Via Dan Riehl, who wonders if any of the seven rounds of golf O played during that month were less relaxing than usual. Toby Harnden has the scoop:
According to locals, some of the [U.S.] commandos were wearing Jordanian insignia, perhaps to mask their nationality. They entered the buildings and found the prison. But the hostages were not there. The special forces troops had found what they term a “dry hole”…
For President Barack Obama the decision to send in the Night Stalkers was an agonising one. The audacious bin Laden raid in Pakistan had been a success but also preying on his mind was the failed 1980 Delta Force operation to rescue American hostages in Tehran…
Pentagon sources said Foley and the others might well have been rescued but Obama, concerned about the ramifications of US troops being killed or captured in Syria, took too long to authorise the mission.
Anthony Shaffer, a former lieutenant-colonel in US military intelligence who worked on covert operations, said: “I’m told it was almost a 30-day delay from when they said they wanted to go to when he finally gave the green light. They were ready to go in June to grab the guy [Foley] and they weren’t permitted.”
According to a Defense source who spoke to the NYT last week, the Pentagon knew that the hostages were being moved periodically. Another Defense source claimed that it may have been “a matter of hours, perhaps a day or two” by which the the troops had missed Foley when they finally arrived at the prison in Syria. Time was obviously of the essence, yet if you believe Harnden’s source, it took 30 days for a green light. How come? The White House’s fears of a debacle a la Desert One or Mogadishu are understandable, but less understandable now than they were before the Bin Laden raid. Even if the Foley raid had fallen apart, what would the knock on Obama have been? That he had too much faith in the capabilities of soldiers who scalped the head of Al Qaeda and then exfiltrated without a single American casualty? The foot-dragging is also hard to explain. He took his time in ordering the Bin Laden raid, with internal deliberations extending over several months, but extra prudence was warranted in that case: Pakistan is (nominally) an ally, there were no innocent lives directly in the balance, and the White House had no reason to believe that Bin Laden would flee the scene before they got there. As I recall, intelligence showed he’d been at the Abbottabad compound for years. With Foley, that equation changed. The raid was aimed at enemy territory, the prisoners were being moved, and they could have been killed at any time. Why wait?

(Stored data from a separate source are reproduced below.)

Computed values

With SevenNet-0 (machine-learned potential), we obtain for InSnO<sub>2</sub> in R-3m (remark: without LO-TO splitting) an ω<sub>max</sub>(Γ) of 507 1/cm.
Calculations on HfPtNiZn in F-43m (-1% biaxial strain in the (111) plane) with r2SCAN meta-GGA (remark: without LO-TO splitting) yield an ω<sub>max</sub>(Γ) of 176 1/cm.
With Stillinger-Weber (force field), we obtain for ordered HgSe<sub>0.75</sub>Te<sub>0.25</sub> in R3m (remark: without LO-TO splitting) an ω<sub>max</sub>(Γ) of 212 1/cm.
Calculations on IrPtSn<sub>4</sub> in P4/mmm with r2SCAN meta-GGA (remark: without LO-TO splitting) yield an ω<sub>max</sub>(Γ) of 189 1/cm.
With DFT-LDA, we obtain for HfScZn2 in Fm-3m (remark: without LO-TO splitting) an ω<sub>max</sub>(Γ) of 235 1/cm.
With SevenNet-l3i5 (machine-learned potential), we obtain for CdIn<sub>2</sub>GeSbAs<sub>3</sub> in Cm (-0.75% [010] uniaxial strain) (remark: without LO-TO splitting) an ω<sub>max</sub>(Γ) of 220 1/cm.
Calculations on NaBrF<sub>2</sub> in P6<sub>3</sub>/mmc with PET-MAD-S 1.6+D3(BJ) (machine-learned potential) (remark: without LO-TO splitting) yield an ω<sub>max</sub>(Γ) of 511 1/cm.
Calculations on Pd<sub>5</sub>Sn in C2/m ((010)-plane biaxial strain: +3%) with r2SCAN meta-GGA (remark: without LO-TO splitting) yield an ω<sub>max</sub>(Γ) of 197 1/cm.
With MACE-MPA-0 (machine-learned potential), we obtain for Zn<sub>2</sub>OS in I-42d (remark: without LO-TO splitting) an ω<sub>max</sub>(Γ) of 407 1/cm.
Calculations on YSc2N in R-3m with DFT (PBEsol) (remark: without LO-TO splitting) yield an ω<sub>max</sub>(Γ) of 442 1/cm.
Calculations on ordered CdSe<sub>0.25</sub>Te<sub>0.75</sub> in Pm ((001)-plane biaxial strain: -1.5%) with HSE06 hybrid DFT (remark: without LO-TO splitting) yield an ω<sub>max</sub>(Γ) of 175 1/cm.
With r2SCAN meta-GGA, we obtain for iron palladium (FePd) in I4<sub>1</sub>/amd ((001)-plane biaxial strain: +0.5%) (remark: without LO-TO splitting) an ω<sub>max</sub>(Γ) of 218 1/cm.
With DFT (PBEsol), we obtain for HfTiC in Pmn2<sub>1</sub> (remark: without LO-TO splitting) an ω<sub>max</sub>(Γ) of 650 1/cm.
Calculations on Hf4CoPd in P4/mmm with MACE-MPA-0 (machine-learned potential) (remark: without LO-TO splitting) yield an ω<sub>max</sub>(Γ) of 163 1/cm.
Calculations on CsSrH<sub>2</sub>F in P4/mmm (P = 0.5 GPa) with PET-MAD-S 1.6 (machine-learned potential) (remark: without LO-TO splitting) yield an ω<sub>max</sub>(Γ) of 1096 1/cm.
Calculations on Sr<sub>3</sub>Sc<sub>2</sub>O<sub>5</sub>Se in P4/mmm (in the unit cell of Sr<sub>3</sub>Sc<sub>2</sub>O<sub>5</sub>Te) with r2SCAN meta-GGA (remark: without LO-TO splitting) yield an ω<sub>max</sub>(Γ) of 725 1/cm.
With HSE06 hybrid DFT, we obtain for RhSn<sub>2</sub> in I4/mcm ((110)-plane biaxial strain: +3%) (remark: without LO-TO splitting) an ω<sub>max</sub>(Γ) of 208 1/cm.
With DFT-LDA, we obtain for zirconium nitride (ZrN) in P-62m (remark: without LO-TO splitting) an ω<sub>max</sub>(Γ) of 691 1/cm.
With DFT (PBEsol), we obtain for HfNbNi in Ima2 (remark: without LO-TO splitting) an ω<sub>max</sub>(Γ) of 290 1/cm.
With HSE06 hybrid DFT, we obtain for CdPb<sub>3</sub>S<sub>3</sub>Se in R3m (remark: without LO-TO splitting) an ω<sub>max</sub>(Γ) of 242 1/cm.
With MACE-MPA-0 (machine-learned potential), we obtain for Zr<sub>4</sub>NiPd in I422 (remark: without LO-TO splitting) an ω<sub>max</sub>(Γ) of 183 1/cm.
Calculations on CoPd<sub>3</sub> in P4/mmm ((001)-plane biaxial strain: +2%) with MEAM (force field) (remark: without LO-TO splitting) yield an ω<sub>max</sub>(Γ) of 301 1/cm.
With r2SCAN+D3(BJ), we obtain for lead tetrachloride (PbCl<sub>4</sub>) in I-42m (P = 1.5 GPa) (remark: without LO-TO splitting) an ω<sub>max</sub>(Γ) of 340 1/cm.
With DFT (PBEsol), we obtain for SrCa<sub>2</sub>O<sub>3</sub> in P-3m1 (P = 6 GPa) (remark: without LO-TO splitting) an ω<sub>max</sub>(Γ) of 520 1/cm.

Maybe Obama thought he simply didn’t have the political capital needed on foreign policy anymore to make this call at the time. Scroll through his job approval ratings on foreign policy over the past six months. Starting in March, around the time that Putin began bullying Ukraine, his approval goes from single digits negative to double digits. If he had ordered the Foley raid quickly and it failed, it would have reinforced the image of a guy who’s at sea in dealing with bad actors abroad. So he waited, probably hoping things would turn around a bit before giving the order. Unfortunate.
Speaking of dealing with bad actors abroad, if you believe the Independent, we’re now handing over intelligence to the same guy we almost bombed a year ago.